My pastor is preaching through the book of Revelation, which means he’s talking about the end times a lot. His sermon today concerned the doctrine of the Rapture, which is the point at some point in the future where all those who trust in Christ during the church age (from around 27 AD until the rapture) will be resurrected (if dead) or bodily taken out of the world to meet Christ in the clouds and return to heaven where we will spend the 7 year “Tribulation period” before Christ returns to earth at the end of the Tribulation to defeat the nations led by the Antichrist and start His 1000 year millennial reign on earth.
That’s a whole bundle of doctrine, but that’s the summary of what I believe about this particular section of the end times. I know there are many people that disagree with the pretribulational rapture, but that’s what I believe.
Listening to my pastor’s sermon today got me thinking about death, and how it is a part of our life right now. It also made me wonder something, which I will get to later. First, to explain. Assuming Adam (the first man) was trusting in the future redeemer (Jesus Christ) for forgiveness, then he lived his 960 years, and then he died. The moment he died, his life on earth ceased. His body began to decay, and is almost certainly dust at this point, about 5000 years later. The moment he died, his spirit went to paradise. Now he is in heaven with Christ, awaiting the end of the tribulation when he will be reunited with his body like all the other pre-Church age believers.

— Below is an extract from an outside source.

Simulation summary

| formula | space group | case | theory | density of states within about 0.4 eV of the Fermi level [states/eV per atom] |
|---|---|---|---|---|
| Mg<sub>3</sub>YZn<sub>3</sub> | P6<sub>3</sub>/m, hexagonal | neutral Mg antisite on the Y site (Mg<sub>Y</sub>), periodic cell with 28 atoms | HISS | 0.323 |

Believers who die during the church age (like the Apostle Paul, and any other true Christian who has died in the past 2000 years) have pretty much the same thing except they are reunited with their earthly bodies at the beginning of the tribulation, spend 7 years in heaven totally absent from earth, and then return.
There will be people who die on earth during the tribulation. These would be people who were not believers when the rapture happened, but they trusted in Christ during the 7 year Tribulation period. When they die, their spirits go to heaven and their bodies stay on earth. At the end of the tribulation, their bodies are resurrected and reunited with their spirits just like the Old Testament believers. That’s pretty much like now.
But….this is where I started wondering.
You see, ever since the death of Abel (assuming he was the first person ever to die), people’s bodies have been separated from their spirits until a specific point of resurrection. Their spirits went to heaven or hell, and their bodies stayed here. But in the Millennial kingdom, I think it’s going to be different. Let me explain.
At the end of the tribulation all the non-believers will be dead, and every person living on earth will be either a believer from the Church age that has just come back from heaven after the rapture or a believer from the old testament period or the tribulation. All of the Old Testament believers get resurrected bodies. All of the believers who died during the tribulation get resurrected bodies. But all of the Tribulation believers who were not killed during the tribulation will not have resurrected bodies.
So here’s what I’m wondering: what happens to one of these believers when they die during the millennium? They wouldn’t go to “heaven” because Christ will be on earth. So will death at that point be absolutely without meaning for believers?
Let’s say Jim lived during the tribulation period. He trusted in Christ, and somehow made it to the Second Coming of Christ without dying. He enters the Millennial kingdom, gets married, and has children. His son Bill trusts in Christ at the age of 12. At the age of 17, Bill is climbing a mountain when he falls to his death. “Oh no!” we think. “He died!” But if my thinking is correct, his body would instantly be resurrected and transformed. So death would not be the sad occasion it is today.
But those who die during the Millennium without trusting in Christ will not be resurrected until the end of the 1000 years when ALL of the unsaved through the ages are resurrected at the Great White Throne judgment.
Or I could be wrong. In any case, I am trusting in Christ for forgiveness, and therefore I know I will be there during the Millennium. I can’t wait.